Tuesday, August 7, 2012


A while back, I started this picture book lovefest thing on Facebook called A Children's Book Challenge. All I wanted was for more people to find, love, and share the love about their new, favorite picture books. I still want that, but due to being swamped in deadlines, I had to let that project sit idle for a while. At any rate, I'll try to be better about being on there and sharing my personal new favorites/discoveries. And I still hope for and encourage others to share their favorite new (or newish) titles as well. As part of the program, I'll now do some cross-platforming by doing the same here on my blog and on twitter with the hash tag #childrensbookchallenge. Here is one of my latest pic book loves.
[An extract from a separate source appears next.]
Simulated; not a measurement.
{"formula": "Sr2VO(AsO4)2", "space_group": "Cc", "property": "relaxed structure and formation energy", "method": {"name": "r²SCAN+U (U = 1 eV on V)", "program": "dft", "known_error": "On oxides and halides with a U in our tests, it missed measured formation enthalpies by 0.03 eV per atom and volumes by 1% on average. Its competing phases and elements may have used any of our builds. Put on one zero, their energies agreed within 0.13 meV per atom in nine of ten, but about one magnetic run in fifty ended in another state."}, "notes": ["A learned potential took the relaxation's first steps, and DFT finished it. No distortion of lower symmetry was looked for, except any that an order of spins or orbitals brings, so the crystal may be unstable against one.", "The hull is built from a list of measured and predicted phases of these elements, in the same method. Most of those were relaxed by a learned potential and then loosely by DFT, which in a few left the potential's cell as it was.", "The energies of the metals with a U, and of O₂, F₂ and Cl₂, each have a shift that is fitted to measured formation enthalpies.", "A label such as Sr1 counts that element's sites, in the structure's order.", "The formation energy is relative to fcc Sr (ferromagnetic in r²SCAN, unlike the real metal; the moments lower that metal by about 8 meV per Sr atom), V's fitted energy, black As (not its usual form) and O₂'s fitted energy.", "Our list of phases has no other structure of this formula, so none was compared.", "The relaxed crystal is itself among the listed phases, one from the Materials Project.", "In our tests on six oxides and oxyhalides of Ti or V with one d electron, the gap in r²SCAN with a U was 0.1 to 0.7 eV too narrow in three, but about 0.8 too wide in the three whose measured gaps are only 0.1 to 0.2 eV.", "r²SCAN+U can choose the wrong magnetic order, or give one to a crystal that really has none.", "A U can give moments to a compound with one d electron that really has none, as it does the metal SrVO₃, and VO₂, whose ions really pair."], "caution": "Some of these results are doubtful; see the notes after them.", "structure": {"cell": {"a": 7.52, "b": 16.302, "c": 6.883, "beta": 120.27}, "sites": [["Sr", "4a", 0, 0.0447, 0], ["Sr", "4a", 0.0018, 0.3756, 0.4964], ["V", "4a", 0.2239, 0.2447, 0.2221], ["As", "4a", 0.0022, 0.4224, 0], ["As", "4a", 0.002, 0.1623, 0.5014], ["O", "4a", 0.1134, 0.1023, 0.7305], ["O", "4a", 0.1415, 0.3606, 0.2302], ["O", "4a", 0.172, 0.2258, 0.48], ["O", "4a", 0.1715, 0.4812, 0.9773], ["O", "4a", 0.3292, 0.0219, 0.5242], ["O", "4a", 0.3383, 0.2702, 0.0203], ["O", "4a", 0.37, 0.1386, 0.2675], ["O", "4a", 0.3865, 0.3983, 0.774], ["O", "4a", 0.5036, 0.2871, 0.5095]], "relaxed_in": "r²SCAN+U (U = 1 eV on V)", "before_relaxation": {"source": "a calculated one from the Materials Project", "space_group": "Cc", "cell": {"a": 7.621, "b": 16.549, "c": 7.011, "beta": 120.46}, "sites": [["Sr", "4a", 0, 0.0443, 0], ["Sr", "4a", 0.0021, 0.376, 0.5012], ["V", "4a", 0.2246, 0.2457, 0.2262], ["As", "4a", 0.0003, 0.4226, 0.0004], ["As", "4a", 0.0006, 0.162, 0.5013], ["O", "4a", 0.1158, 0.1014, 0.7302], ["O", "4a", 0.1351, 0.3605, 0.2325], ["O", "4a", 0.167, 0.2279, 0.4781], ["O", "4a", 0.1733, 0.4802, 0.98], ["O", "4a", 0.3282, 0.0197, 0.5226], ["O", "4a", 0.3349, 0.2706, 0.0196], ["O", "4a", 0.3671, 0.1385, 0.2663], ["O", "4a", 0.386, 0.3992, 0.7733], ["O", "4a", 0.4998, 0.2871, 0.5055]]}}, "values": {"formation_energy_eV_per_atom": -2.416, "energy_above_hull_meV_per_atom": 0, "band_gap_eV": 1.63, "gap_is_direct": true, "least_direct_gap_eV": 1.63, "density_g_per_cm3": 4.74, "volume_Å3_per_atom": 13.01, "magnetic_order": "ferromagnetic", "kind_of_order_is_decided_in_this_method": false, "net_moment_μB_per_formula_unit": 1.0, "dimensions_of_bonding": 3, "is_polar": true, "nearest_neighbours_Å": {"V–O": 1.65, "As–O": 1.66, "Sr–O": 2.53}, "neighbours": {"Sr1": "11 O at 2.58 to 3.21 Å", "Sr2": "8 O at 2.53 to 2.79 Å [2 more O at 3.28 to 3.36 Å]", "V": "6 O (1 at 1.65 and 5 at 1.99 to 2.15 Å) [VO₆ octahedron, uneven bonds, angles 77 to 100°]", "As1 and As2": "4 O at 1.66 to 1.72 Å [AsO₄ tetrahedron, angles 102 to 113°]", "O1 and O8": "1 As at 1.68 Å and 3 Sr at 2.57 to 2.76 Å", "O2": "1 As at 1.72 Å, 1 V at 2.00 Å (As–O–V 126°) and 2 Sr at 2.54 and 2.84 Å", "O3 and O6": "1 As at 1.70 to 1.71 Å, 1 V at 2.01 to 2.02 Å (As–O–V 131 to 140°) and 1 Sr at 2.72 to 2.79 Å", "O4": "1 As at 1.66 Å and 3 Sr (1 at 2.61, 1 at 2.69 and 1 at 3.20 Å)", "O5": "1 As at 1.66 Å and 4 Sr (2 at 2.63 to 2.77 and 2 at 3.21 to 3.28 Å)", "O7": "1 As at 1.71 Å, 1 V at 1.99 Å (As–O–V 132°) and 2 Sr at 2.53 and 2.88 Å", "O9": "2 V at 1.65 and 2.15 Å (143° apart) and 1 Sr at 2.74 Å"}, "shortest_distances_of_other_pairs_Å": {"Sr–As": 3.29, "V–V": 3.6, "Sr–V": 3.63, "Sr–Sr": 3.74}, "lowest_mixture_of_other_formulas": [{"formula": "Sr(VO)2(AsO4)2", "space_group": "P2_12_12_1", "share_of_atoms": 0.536, "formation_energy_eV_per_atom": -2.221, "structure_is_from": "the Materials Project"}, {"formula": "Sr3(AsO4)2", "space_group": "R-3m", "share_of_atoms": 0.464, "formation_energy_eV_per_atom": -2.61, "structure_is_from": "the Materials Project"}], "energy_above_that_mixture_meV_per_atom": -15}, "notes_on_the_results": {"notes": ["Another state ties with parallel spins, which are shown by convention.", "Through its 11 O, Sr1 shares faces with 4 Sr, edges with 2 Sr, 2 V and 3 As, and corners with 4 As. Through its 8 O, Sr2 shares faces with 2 Sr, edges with 2 Sr, 2 V and 2 As, and corners with 4 As. Through its 6 O, V shares edges with 4 Sr, and corners with 2 V (V–O–V 143°) and 4 As. Through its 4 O, As1 shares edges with 3 Sr, and corners with 4 Sr and 2 V. Through its 4 O, As2 shares edges with 2 Sr, and corners with 4 Sr and 2 V.", "The magnetic order is undecided, since the lowest states are too close to rank with confidence.", "The gap depends on the order: in r²SCAN+U and on the same k-points, another state, with opposed spins and no net moment, has a gap that is 0.09 eV wider.", "Occupations of the d shells' natural orbitals, out of 1 for each spin, with U = 1 eV on V: V, majority 0.99, 0.36, 0.28, 0.25, 0.24 and minority 0.31, 0.24, 0.21, 0.19, 0.09.", "The electrons with a U may settle in several states, and this is the lowest that a search found in this cell.", "The band gap is direct, at Γ. Both edges of the gap belong to the majority spin."]}, "run_times": {"relaxation_and_ground_state": ["The learned potential PET-OMat, first guess at the structure, which DFT may not use (28 atoms): 13 s on 4 vCPUs (AMD EPYC).", "r²SCAN+U single point, 13 runs (spin-polarised): from 9 s (28 atoms, 20 k-points, light settings) to 99 s (56 atoms, 64 k-points) on 16 vCPUs (AMD EPYC), summing to 6.1 min.", "r²SCAN+U single point, 6 runs (28 atoms, light settings): from 15 s (20 k-points) to 32 s (20 k-points, spin-polarised) on 4 vCPUs (AMD EPYC), summing to 2.6 min.", "r²SCAN+U search for the lowest filling of the orbitals, 2 runs (28 atoms, 12 k-points, spin-polarised, light settings): 30 to 38 s each on 4 vCPUs (AMD EPYC).", "r²SCAN+U relaxation (28 atoms, 36 k-points, spin-polarised, 7 steps): 35 s on 16 vCPUs (AMD EPYC).", "r²SCAN+U single point with band energies, 2 runs (28 atoms, 128 k-points, spin-polarised): 42 s (bands at 14 k-points) and 77 s (bands at 81 k-points) on 16 vCPUs (AMD EPYC).", "Together these used 2.6 vCPU-hours."]}}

A HOME FOR BIRD by Philip C. Stead (Roaring Brook) The thing that stands out most in Philip Stead's books is his incredibly strong, tasteful, timeless sense of good drawing and design. And sophisticated, and also warm, satisfying storytelling. A HOME FOR BIRD is, for sure, to be added to great Stead books. Our hero, Vernon, a toad, is a bit of a collector and he stumbles across a new curiosity. Or, perhaps, a friend. A bird. Unlike Vernon and his friends, Skunk and Porcupine, Bird is not a real, living creature (he's a charming, homespun, toy-like creation with vacant, button eyes). But Vernon and co. can't tell the difference and they treat him just like one of them. They all think he's lost and Vernon is prepared to do all he can to help Bird find his way back home. What follows, the journey and, ultimately, the resolution, are equally as satisfying as the setup. (As they set sail in a teacup, climb mailboxes, telephone poles, and float high in the sky in a red balloon.) After multiple readings, one of the many things I love here is how Vernon is so sure that Bird is real, and is so devoted to him, that we, the readers, are almost as convinced of this same living, breathing Bird. Or, at the very least, we're certainly convinced of a real, true sense of loyalty, friendship, and overwhelming compassion. Either way, it just feels good.